What you need to do:
Repeat, exactly as written, the lines of the records below from the first through the line with "Ba2SnTe3 (11-20) [P-3m1], 7.1", but none past it.

Records for this exercise:
····················

Calculated properties

SrAg2Al2 (1 1 0) [P4/nmm], 4.4 Å film; r2SCAN meta-GGA; γ_surf: 0.90 J m-2
Pd2NiTe6 (10-10) [P-31m], 11.9 Å film; r2SCAN meta-GGA; γ_surf: 0.59 J m-2
Y3PtIn3Sn2 (10-10) [P-62m], 19.5 Å film; optPBE-vdW (remark: doubtful: it includes the strain energy of another functional's geometry); γ_surf: 0.69 J m-2
CeAl2Ge2 (10-11) [P-3m1], 9.7 Å film; DFT-LDA (remark: doubtful: it includes the strain energy of another functional's geometry); γ_surf: 0.87 J m-2
Hg3SeTe2 (0 1 0) [Imm2], 13.6 Å film; DFT-LDA (remark: doubtful: it includes the strain energy of another functional's geometry); γ_surf: 0.31 J m-2
CaHgO2 (11-20) [P63/mmc], 7.1 Å film; DFT-LDA (remark: doubtful: it includes the strain energy of another functional's geometry); γ_surf: 0.74 J m-2
NaSO2 [P2/c], (001) surface, 11.5 Å film; r2SCAN meta-GGA (remark: doubtful: it includes the strain energy of another functional's geometry); γ_surf: 0.52 J m-2
Nb4SnC2S (11-20) [P-6m2], 6.5 Å film; PET-OMat-S (machine-learned potential); γ_surf: 1.93 J m-2
MgTi4N5 (0 1 0) [Immm], 8.4 Å film; PET-MAD-S 1.6 (machine-learned potential); γ_surf: 1.36 J m-2
Ag2In3 (1 0 0) [P4/mbm], 3.7 Å film; mBEEF (remark: doubtful: it includes the strain energy of another functional's geometry); γ_surf: 0.50 J m-2
Pd4CuIn (0 1 0) [C2/m], 7.6 Å film; PET-MAD-S 1.6 (machine-learned potential); γ_surf: 1.60 J m-2
Ta4C2N (11-20) [R-3m], 7.8 Å film; DFT (PBEsol); γ_surf: 3.41 J m-2
Ba2SnTe3 (11-20) [P-3m1], 7.1 Å film; r2SCAN meta-GGA; γ_surf: 0.52 J m-2
Mg2TaN3 (1 0 0) [Cmc21], 5.1 Å film; r2SCAN meta-GGA; γ_surf: 1.36 J m-2
Ti2Ge [I4/mcm], (101) surface, 3.9 Å film; HSE06 hybrid DFT (remark: doubtful: it includes the strain energy of another functional's geometry); γ_surf: 1.97 J m-2
SrCaMgAsSb (1 0 0) [Cmc21], 6.7 Å film; BLYP (remark: doubtful: it includes the strain energy of another functional's geometry); γ_surf: 0.73 J m-2
Sr6Rh2Ag [P-31m], (10-10) surface, 12.7 Å film; PET-OMat-S (machine-learned potential); γ_surf: 0.44 J m-2
BaMgS2 [Pnma], (001) surface, 6.9 Å film; rev-vdW-DF2 (remark: doubtful: it includes the strain energy of another functional's geometry); γ_surf: 0.69 J m-2
YbNi4P2 [P42/mnm], (001) surface, 5.3 Å film; r2SCAN meta-GGA; γ_surf: 1.89 J m-2
PtNi3Al6 [P3m1], (11-20) surface, 4.1 Å film; HSE06 hybrid DFT (remark: doubtful: it includes the strain energy of another functional's geometry); γ_surf: 1.77 J m-2
ZrPo (10-10) [P63/mmc], 13.0 Å film; BEEF-vdW (remark: doubtful: it includes the strain energy of another functional's geometry); γ_surf: 0.35 J m-2
Y4RuNi3 (1 1 0) [P4/mmm], 4.7 Å film; DFT (PBEsol); γ_surf: 1.21 J m-2
Mn4GeS8 (0 0 1) [F-43m], 9.3 Å film; DFT (PBEsol); γ_surf: 0.30 J m-2
Sc3SeS2 (0 0 1) [Immm], 11.1 Å film; DFT (PBEsol); γ_surf: 1.30 J m-2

Calculated properties

DFT-PBEsol gives Sc8Ru2ZnHg (I4/mmm) a spin polarization around the Fermi energy of 8.51 % and a maximum atom-resolved spin moment of 0.171 μB.

WC gives cubic CaVO3 (on the lattice of SrVO3) (remark: doubtful: the k-mesh, or the interpolation on it, may be too coarse) a spin polarization around the Fermi energy of 13.75 % and a maximum atom-resolved spin moment of 0.271 μB.

DFT-r2SCAN gives vanadium monoselenide (VSe) (P63/mmc) (remark: not the ground state) a spin polarization around the Fermi energy of 36.02 % and a maximum atom-resolved spin moment of 2.716 μB.

LDA (VWN) predicts that Ta3MnFe2 (P4/mmm) has a spin polarization around the Fermi energy of 60.08 %.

* Cs₂AcTe₂ (No. 166): optB86b-vdW formation enthalpy -1.21 eV per atom
* La₃Cu₃As₄ (No. 220): HSE06 computed lowest direct bandgap 0.93 eV
* CsAgPtTe₂ (No. 10): r2SCAN formation enthalpy -0.60 eV per atom
* orthorhombic CuGeO₃ (No. 51): r2SCAN computed lowest direct bandgap 1.98 eV; vs measured: CuGeO3 (dehydrated dioptase type, R-3): band gap = 3.47 eV (powder, 300 K, UV-VIS reflectance)
* Na₂PtH₄ (No. 123): r2SCAN crystallographic density Dx 4.64 g/cm^3, decomposition energy ΔEd (compound minus competing phases) -28 meV per atom, E_coh per atom 2.90 eV per atom
* double perovskite Ba₂LuBiO₆: r2SCAN high-frequency dielectric constant ε∞ (r2SCAN) 4.56
* LuTaO₄ (No. 141): HSE06 computed band gap 5.89 eV
* SrScO₃ (No. 62): PBE atomic volume 13.9 Å^3/atom
* RaSrI₃ (No. 36): r2SCAN+rVV10 formation enthalpy -1.78 eV per atom
* W₃TeSe₅ (No. 36): r2SCAN+rVV10 formation enthalpy -0.52 eV per atom
* CoFeCrO₄ (No. 74): r2SCAN+U bipolar splitting 0.44 eV
* NiSb2 (Pnnm): r2SCAN atomic volume 21.1 Å^3/atom; vs measured: volume = 19.00 Å³/atom (diffraction)
* Ti5ReMn2 (I4/mmm): r2SCAN atomic volume 15.6 Å^3/atom
* Zr₅Sn₄ (No. 193): r2SCAN crystallographic density Dx 7.69 g/cm^3, decomposition energy ΔEd (compound minus competing phases) -38 meV per atom, E_coh per atom 5.26 eV per atom, electronic DOS g(EF) 0.48 per eV per atom
* LiMn2O3 (Immm): r2SCAN crystallographic density Dx 4.84 g/cm^3, decomposition energy ΔEd (compound minus competing phases) 17 meV per atom, E_coh per atom 4.83 eV per atom, electronic DOS g(EF) 0.29 per eV per atom
* KInSe₂ (No. 122): PBE atomic volume 34.5 Å^3/atom; vs measured: KInSe2 (C2/c): volume = 31.17 Å³/atom (diffraction)
* Cs₂BeB₂O₅ (No. 44): HSE06 computed lowest direct bandgap 5.26 eV
* CsCuH4 (P4/mmm): diffusion Monte Carlo on cohesion (with LDA's fixed nodes) DMC cohesive energy 2.09 eV per atom
* LaBe2N2 (I4/mcm): r2SCAN net magnetization 0.00 μ_B/atom
* PbPdF₆ (No. 148): HSE06 formation enthalpy -1.74 eV per atom
* GdY3O6 (P-1): PBE atomic volume 15.4 Å^3/atom
* SmRhIn₂ (No. 63): PBE (remark: 4f moments left out) net magnetization 0.00 μ_B/atom
* K₂CrCl₆ (No. 225): PBEsol energy width W of the d bands nearest the Fermi level 0.38 eV, t_max (frontier d bands) 0.045 eV, spread of the on-site energies of the frontier d orbitals 0.00 eV
* Ba₃TiTc₂O₉ (No. 123): r2SCAN crystallographic density Dx 6.82 g/cm^3, decomposition energy ΔEd (compound minus competing phases) 2 meV per atom, E_coh per atom 6.00 eV per atom
* LiMn2AlO6 (R3): r2SCAN+U atomic volume 8.9 Å^3/atom
* UCoSi (No. 62), no spin: r2SCAN computed band gap 0.00 eV
* Li4(BF4)3F (R3): PBE crystallographic density Dx 2.01 g/cm^3, decomposition energy ΔEd (compound minus competing phases) 15 meV per atom, E_coh per atom 4.97 eV per atom
* (H₃O)Li₂(HSO₄)(SO₄)·H₂O (No. 1): r2SCAN net magnetization 0.00 μ_B/atom
* CaFeO₂Br (No. 12): r2SCAN+U atomic volume 17.3 Å^3/atom
* Nb₂Os₅SnB₂ (No. 127): PBE rigidity modulus 138 GPa, Young's modulus 357 GPa
* SbBrCl₈ (No. 5): r2SCAN+D4 formation enthalpy -0.54 eV per atom
* Li₂RhAs (No. 216): r2SCAN net magnetization 0.00 μ_B/atom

Computed values

With PET-OMAD-S (machine-learned potential), we obtain for Al₃BN₂P₂ (P-4m2) an elastic constant C44 of 105.3 GPa, a Voigt-Reuss-Hill Poisson ratio ν_VRH of 0.286, an estimated Vickers hardness (empirical correlation) of 11.00 GPa, a polycrystalline longitudinal sound velocity of 9.088 km s⁻¹, a vt (polycrystal) of 4.974 km s⁻¹ and a Debye temperature derived from elastic moduli of 705.8 K. Calculations on BaPt₂Cu₃ (P6/mmm) with WC yield a mean density of states in a window of roughly ±0.2 eV centred on EF of 0.351 states/eV per atom. With r²SCAN, we obtain for Pb₂FeNbO₆ (Fm-3m) (remark: not the ground state) a max. Γ phonon freq. (computed cell) of 812.1 cm-1. Calculations on Te₄AsP₃Se₂ (Cm) with B1WC (remark: doubtful: it includes the strain energy of another functional's geometry) yield a ΔH_mix relative to Te₂As₂Se (R-3m) and Te₂P₂Se (R-3m) of 3.332 meV/atom. With LDA+U, we obtain for MgZnCd₂Te₄ (Pm) a compression modulus of 45 GPa. With rSCAN, we obtain for Hf₂CN (P6₃/mmc) a mean density of states in a window of roughly ±0.2 eV centred on EF of 0.319 states/eV per atom. Calculations on Zr₃Te₂S₂Se₂ (Cm) with r²SCAN (remark: doubtful: it includes the strain energy of another functional's geometry) yield an enthalpy of formation of -1.47 eV atom⁻¹. With r²SCAN, we obtain for Ge₃Sb₄ (Fd-3m) a mean density of states in a window of roughly ±0.4 eV centred on EF of 0.660 states/eV per atom. With r²SCAN, we obtain for Hf2TiVN2 (Pm) a cell volume per atom of 13.3 Å^3/atom. With HSE06, we obtain for ScYS₃ (R3c) a calculated electronic band gap of 3.01 eV. Calculations on YZr₂NbO₈ (I-4) with PBEsol (remark: doubtful) yield a mh* (harmonic average over directions) of 1.834 m_e. Calculations on rock-salt PbSe (Fm-3m) with GW (G0W0 from HSE06) yield a calculated minimum vertical band gap of 0.937 eV. As measured, PbSe (Fm-3m) has a smallest direct gap of 0.29 eV (rocksalt, 300 K). Calculations on Na₂CuAsS₄ (I-42m) with TASK yield an electron effective mass of 0.65 m_e. With AM05, we obtain for LiAgSc₂S₄ (I-4) a calculated minimum vertical band gap of 2.467 eV. With TM, we obtain for InAl₃P₃As (Pmm2) (+1.5% biaxial strain in (001), no Poisson relaxation) a calculated electronic band gap of 1.46 eV. Calculations on SrCO3 (R3m) (-1% uniaxial strain along [1-100]) with HSE06 (remark: without LO-TO splitting) yield an ω_max(Γ) of 1489 cm-1. Experimentally, unstrained SrCO3 (Pnma) has a highest zone-centre phonon of 1546 cm⁻¹ (298 K, Raman spectroscopy).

····················

Answer box:
Calculated properties

SrAg2Al2 (1 1 0) [P4/nmm], 4.4 Å film; r2SCAN meta-GGA; γ_surf: 0.90 J m-2
Pd2NiTe6 (10-10) [P-31m], 11.9 Å film; r2SCAN meta-GGA; γ_surf: 0.59 J m-2
Y3PtIn3Sn2 (10-10) [P-62m], 19.5 Å film; optPBE-vdW (remark: doubtful: it includes the strain energy of another functional's geometry); γ_surf: 0.69 J m-2
CeAl2Ge2 (10-11) [P-3m1], 9.7 Å film; DFT-LDA (remark: doubtful: it includes the strain energy of another functional's geometry); γ_surf: 0.87 J m-2
Hg3SeTe2 (0 1 0) [Imm2], 13.6 Å film; DFT-LDA (remark: doubtful: it includes the strain energy of another functional's geometry); γ_surf: 0.31 J m-2
CaHgO2 (11-20) [P63/mmc], 7.1 Å film; DFT-LDA (remark: doubtful: it includes the strain energy of another functional's geometry); γ_surf: 0.74 J m-2
NaSO2 [P2/c], (001) surface, 11.5 Å film; r2SCAN meta-GGA (remark: doubtful: it includes the strain energy of another functional's geometry); γ_surf: 0.52 J m-2
Nb4SnC2S (11-20) [P-6m2], 6.5 Å film; PET-OMat-S (machine-learned potential); γ_surf: 1.93 J m-2
MgTi4N5 (0 1 0) [Immm], 8.4 Å film; PET-MAD-S 1.6 (machine-learned potential); γ_surf: 1.36 J m-2
Ag2In3 (1 0 0) [P4/mbm], 3.7 Å film; mBEEF (remark: doubtful: it includes the strain energy of another functional's geometry); γ_surf: 0.50 J m-2
Pd4CuIn (0 1 0) [C2/m], 7.6 Å film; PET-MAD-S 1.6 (machine-learned potential); γ_surf: 1.60 J m-2
Ta4C2N (11-20) [R-3m], 7.8 Å film; DFT (PBEsol); γ_surf: 3.41 J m-2
Ba2SnTe3 (11-20) [P-3m1], 7.1 Å film; r2SCAN meta-GGA; γ_surf: 0.52 J m-2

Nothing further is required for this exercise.